Born in Montreal, Alexander Young Jackson left school at the age of twelve and began work at a Montreal printing firm. In 1906, he undertook art studies at the Art Institute in Chicago. The following year he enrolled at the Académie Julian where he studied under Jean Paul Laurens for six months, then he travelled to Italy with others where they visited galleries in Rome, Florence and Venice. They returned to France and Jackson went to the village of Episy with a fellow student named Porter with whom he had lived in Paris. Jackson found much to paint at Episy: old farms, rolling country, the canal where barges were towed by mules, and for the first time (in France) he lived with people close to the land.

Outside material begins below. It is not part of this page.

Within ML-r²SCAN with HSE06 band edges, As at the S position in orthorhombic lanthanum disulfide (remark: further charges may be stable) is found to have a (+/0) defect level above the top of the valence band of 0.29 eV. Within ML-r²SCAN with HSE06 band edges, a Ge vacancy in Ca2Mg2GeSi (P4mm) (remark: further charges may be stable) is found to have a (+/0) defect level above the top of the valence band of 0.45 eV. Within ML-r²SCAN with HSE06 band edges, C on Al's site in Al4C3 (R-3m) (remark: further charges may be stable) is found to have a (+/0) defect level above the top of the valence band of 1.95 eV. Cr on In's site in AgIn2PSe2 (I-4m2) was studied in ML-HSE06 (remark: further charges may be stable), where its (+/0) defect level above the top of the valence band equals 0.01 eV. Na on K's site in Rb3KIn2I6 (C2/m) was studied in ML-DD-RSH-CAM (remark: further charges may be stable), where its (+/0) defect level above the top of the valence band equals 0.86 eV. Cl at the O position in Ba2Zr3O8 (C2/m) was studied in ML-r²SCAN with HSE06 band edges (remark: further charges may be stable), where its (+/0) defect level above the top of the valence band equals 4.75 eV. Within ML-r²SCAN with HSE06 band edges, C on the Pr site in ScPr3C3 (P63/mmc) (remark: further charges may be stable; 4f levels left out) is found to have a (+/0) defect level above the top of the valence band of 0.62 eV. A native Cu interstitial in copper thiophosphate (I-42m) was studied in ML-r²SCAN with HSE06 band edges (remark: further charges may be stable), where its (+/0) defect level above the top of the valence band equals 1.53 eV. Interstitial Mo in ZnMoO4 (C2/m) was studied in ML-HSE06 (remark: further charges may be stable), where its (+/0) defect level above the top of the valence band equals 3.88 eV. Se on Mg's site in MgSe (P63mc) was studied in ML-DD-RSH-CAM (remark: further charges may be stable), where its (+/0) defect level above the top of the valence band equals 1.42 eV. Within ML-DD-RSH-CAM, Ru at the Nb position in aluminum niobate (C2/m) (remark: further charges may be stable) is found to have a (+/0) defect level above the top of the valence band of 2.10 eV. Cr at the Al position in Al5As3S3 (Pmm2) was studied in ML-r²SCAN with HSE06 band edges (remark: further charges may be stable), where its (+/0) defect level above the top of the valence band equals 0.47 eV. F on O's site in SrCa(SO4)2 (P-3m1) was studied in ML-HSE06 (remark: further charges may be stable), where its (+/0) defect level above the top of the valence band equals 3.36 eV. Within ML-HSE06, Mo at the As position in Ba3(BO3)As (P63/mmc) (remark: further charges may be stable) is found to have a (+/0) defect level above the top of the valence band of 1.06 eV. Within ML-r²SCAN with HSE06 band edges, vanadium at the Ir position in Pb2IrF8 (C2/m) (remark: further charges may be stable) is found to have a (+/0) defect level above the top of the valence band of 1.29 eV. Within ML-r²SCAN+rVV10 with HSE06 band edges, Si at the Al position in Ca3AlP3 (Cmce) (remark: further charges may be stable) is found to have a (+/0) defect level above the top of the valence band of 1.76 eV. An O vacancy in strontium orthotitanate (Pnma) was studied in ML-r²SCAN with HSE06 band edges (remark: further charges may be stable), where its (+/0) defect level above the top of the valence band equals 3.75 eV. Within ML-r²SCAN with HSE06 band edges, Ti at the Al position in Al17O21N3 (P1) (remark: further charges may be stable) is found to have a (+/0) defect level above the top of the valence band of 3.31 eV. Within ML-r²SCAN with HSE06 band edges, H on the Nb site in Lu2NbHRuO8 (P1) (remark: further charges may be stable) is found to have a (+/0) defect level above the top of the valence band of 0.70 eV. Be on O's site in HfO2 (Pnma) was studied in ML-r²SCAN with HSE06 band edges (remark: further charges may be stable), where its (+/0) defect level above the top of the valence band equals 3.88 eV. Interstitial Li in MgZrN2 (I41/amd) was studied in ML-DD-RSH-CAM (remark: further charges may be stable), where its (+/0) defect level above the top of the valence band equals 1.74 eV. Pt at the Zn position in zinc tin phosphide (I-42d) was studied in ML-r²SCAN with HSE06 band edges (remark: further charges may be stable), where its (+/0) defect level above the top of the valence band equals 0.38 eV. Within ML-HSE06, Te vacancy in RaRuTeO6 (P312) (remark: further charges may be stable) is found to have a (+/0) defect level above the top of the valence band of 0.73 eV. P at the S position in B3 magnesium sulfide was studied in ML-r²SCAN with HSE06 band edges (remark: further charges may be stable), where its (+/0) defect level above the top of the valence band equals 1.26 eV.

He left France when his funds were low and returned to Canada in 1910 where the “clear crisp air and sharp shadows” of Sweetsburg, Quebec, became the subject of his canvas “Edge of the Maple Wood”. During this period his painting was strongly influenced by the Impressionists. Then the work of Canadian artists Cullen and Morrice led him further in the discoveries of snow and other elements of Canadian subject matter which were to become an integral part of his work throughout his life. After his return to Canada, Jackson took up residence in Montreal and made many sketching trips to the surrounding countryside. While at Emileville he received a letter from a J.E.H. MacDonald of Toronto who wanted to purchase his “Edge of the Maple Wood” on behalf of a third party, Lawren Harris. Jackson sold the picture and later met MacDonald in Toronto. In Toronto he also met, through MacDonald, Arthur Lismer, Frederick Varley and other members of the Arts and Letters Club who were employed by the Grip Engraving Company as commercial artists. Jackson later went to Georgian Bay to sketch and was visited there by Dr. James MacCallum, a friend of Lawren Harris. MacCallum, who had a summer home at the Bay, offered Jackson a place to work in the ‘Studio Building’ which MacCallum and Lawren Harris were having built for Canadian artists in Toronto. In the meantime Jackson was invited to stay at MacCallum’s summer home. Jackson’s production was good; he did many sketches and a number of canvases, one being the “Maple in the Pine Woods” which was later to bring a storm of criticism at a Group of Seven exhibition.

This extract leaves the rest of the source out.